Got #moarvm (language runtime for #rakulang) its first fuzzing target that exercises the streaming decoder system which is what you would use when reading strings (rather than bytes) with some encoding from a streaming source like the output of a process you're running.

Was a big help to actually put rules in the Makefile to generate the different variants (one with cmplog, one with asan, one with lcov, one with just afl instrumentation) of all the .o files, but I'm not so happy with the rules I came up with.

And to add to the pain, of course there's always nmake which I don't feel like figuring out what exactly I have to do to replace the usage of addsuffix I have ...

https://github.com/MoarVM/MoarVM/pull/1996

If you want to chime in with ideas for what would be good to do with fuzzing in this context, send a comment or toot!

Giving MoarVM its own instrumentation for moarvm bytecode for path coverage would be cool for the future!

Seeing the explanation of how the path coverage instrumentation that comes with #AFLplusplus works made me realize that it would actually be not just possible but even probably feasible to build something that's just "fully compatible" with what AFL expects to receive.

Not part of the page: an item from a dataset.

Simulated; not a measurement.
{"formula": "K2Ce2MnSe6", "space_group": "C2/m", "property": "refractive index and optical absorption", "method": {"name": "r²SCAN+rVV10 by independent particles, moved to HSE06's gap, without excitons, local fields, phonons or spin–orbit coupling", "program": "dft", "known_error": "We have no test on magnets, and in our tests on 54 other crystals with direct gaps over 1.2 eV, it missed the refractive index measured below the gap by 3% on average."}, "notes": ["HSE06 can hold up moments and open a false gap in a compound that is really a metal, as many with one d electron or a mixed valence are.", "The onsets share the error of HSE06's gap. In our tests on eight chalcogenides of divalent manganese, HSE06 missed the measured gap by 0.3 eV on average, and was about 1 eV too narrow in the one oxide.", "Coordinates of k are in the reciprocal axes of the conventional cell.", "The remaining notes are on the crystal's structure and ground state.", "r²SCAN leaves the 4f electron of trivalent Ce at the Fermi level, which can make an insulator a metal. A partly filled 4f shell has several states in r²SCAN, and a calculation can end in one that is up to 0.1 eV per atom above the lowest.", "Without a U, the gap in r²SCAN+rVV10 of a compound with moments on an open d shell can be several times too narrow.", "r²SCAN+rVV10 can choose the wrong magnetic order, or give one to a crystal that really has none."], "caution": "Some of these results are doubtful; see the notes after them.", "values": {"refractive_index_at_long_wavelengths": 2.59, "electronic_permittivity": 6.71, "refractive_index_at_589_nm": 2.31, "refractive_index_at_589_nm_by_polarisation": {"along b": 2.02, "at 29° from c": 2.38, "at 12° from a": 2.54}, "birefringence_at_long_wavelengths": 0.528, "birefringence_at_589_nm": 0.519, "abbe_number": null, "onset_of_direct_absorption_at_1_per_μm_eV": 1.44, "onset_above_band_gap_eV": 0.03, "onset_of_direct_absorption_at_10_per_μm_eV": 1.53, "direct_absorption_at_589_nm_per_μm": 7.4, "efficiency_of_an_ideal_solar_cell_0.5_μm_thick_by_direct_absorption_percent": 31.7}, "structure": {"cell": {"a": 7.118, "b": 12.281, "c": 8.024, "beta": 107.18}, "sites": [["K", "4g", 0, 0.1672, 0], ["Ce", "4h", 0, 0.3335, 0.5], ["Mn", "2c", 0, 0, 0.5], ["Se", "4i", 0.2531, 0, 0.3019], ["Se", "8j", 0.2302, 0.1623, 0.7012]], "relaxed_in": "r²SCAN+rVV10", "starting_structure": "a calculated one from the Alexandria database"}, "ground_state": {"method": "r²SCAN+rVV10", "program": "dft", "energy_above_hull_meV_per_atom": 82, "magnetic_order": "ferromagnetic", "kind_of_order_is_decided_in_this_method": false}, "notes_on_the_results": {"notes": ["Every transition is moved up by 0.85 eV, which makes the least direct gap 1.42 eV, as in HSE06. That is also its band gap, to within 0.02 eV.", "The transition across r²SCAN+rVV10's least direct gap, at a point near k = (0.28, 0.22, 0.28), is forbidden or nearly so: its Kane energy 2|p|²/m is under 0.01 eV. No transition at that point up to 3.0 eV higher has a mean Kane energy of 1 eV.", "Some polarisation reaches 1 per μm at 1.42 eV, and at 1.57 eV all of them do, a spread of 0.15 eV. The first polarisation lies along a and the last perpendicular to the ab plane, 89° apart.", "Up to 8 eV, the mean ε₂, smoothed by 0.1 eV, has 5 peaks, of which the lowest in energy and the most prominent are 5.7 at 1.7 eV, 5.3 at 3.0 eV, 5.5 at 4.4 eV and 6.5 at 7.3 eV.", "Light of 589 nm lies above the direct gap, so the index there is the real part of a complex one, which we haven't tested and which can change fast with the wavelength. The mean index rises by 0.6864 from 656 to 486 nm, for an Abbe number of 1.9, which doesn't count, since the crystal absorbs at or near those wavelengths.", "Sunlight (AM1.5G) offers 32.5 mA/cm² above the band gap of 1.41 eV, of which a film 500 nm thick on a mirror, with no reflection at its front, absorbs 31.0. With only the radiative loss of a perfect absorber with that gap, a film's efficiency would be 31.7%. That is as uncertain as the absorption near the edge.", "The shift exceeds the gap that it corrects, so the strength of the absorption near the edge is uncertain. Where that absorption is strong, the index is uncertain too, even at long wavelengths. In a magnet one shift for all transitions is crude, and those within an ion's own shell, which colour many such crystals, are missing. r²SCAN+rVV10 misplaces the f levels of Ce, so the transitions from or to them are unreliable.", "The remaining notes are on the crystal's structure and ground state.", "The magnetic order is undecided, since the lowest states are too close to rank with confidence.", "Its Ce comes out tetravalent, with no moment, which is doubtful in a compound without N, O, F or Cl: in our tests Ce was trivalent in all 30 such compounds that had a gap and a measured structure, though most of their formulas ask for that. So the real crystal, if it exists, may have moments on Ce, and then a narrower gap or none, whatever the method's usual error."]}, "run_times": {"this_property": ["HSE06 single point with band energies (11 atoms, 3×3×3 k-mesh, bands at 7 k-points, spin-polarised): 5.7 min on 16 vCPUs (AMD EPYC).", "r²SCAN+rVV10 single point with independent-particle optics, 2 runs (11 atoms, 108 k-points, spin-polarised): 1.9 min (1 k-point for the optics, 47 empty bands) and 9.0 min (88 empty bands, k·p interpolation between the k-points) on 16 vCPUs.", "Together these used 4.4 vCPU-hours."]}}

It's really just a large array of byte values, the address and size are supplied by AFL, where you increase a value at a position when a given edge has been traversed.

The number any given edge gets is just every relevant BB's number xor'd with the previously seen BB's number shifted by 1.

What number do you give a BB? Uniform random numbers seem to be good enough for a start!

An open question I have is that we do compile and then run some code at compile time when compiling #rakulang code, so ideally the "same" input code (for a suitable definition of same) would get the same numbers for all BBs so that only consequential changes in behavior are considered interesting by the fuzzer ...

On the other hand, unless the freshly compiled code doesn't interact with any code that was comes from a file on disk (and is therefore easy to construct stable identities for BBs for) it will still leave different traces in the code it itself calls.

If it actually behaves the same as in a different run, then we do want that to count as the same ...

Even if behavior inside the given dynamically compiled code differs for different runs, if the things it calls are the same, how much value is there in feedback for its coverage?

In general, it's fine (and even recommended) to not instrument parts of the program you're not interested in getting better coverage for, and so far for the fuzzing target that exercises moarvm's streaming encoder I didn't take the time to build an allowlist or denylist.

Much to think about, and it would be fantastic to hear from other people who have built their own instrumentation for fuzzing purposes, or users of fuzzing with high-level languages with complex-ish language runtimes!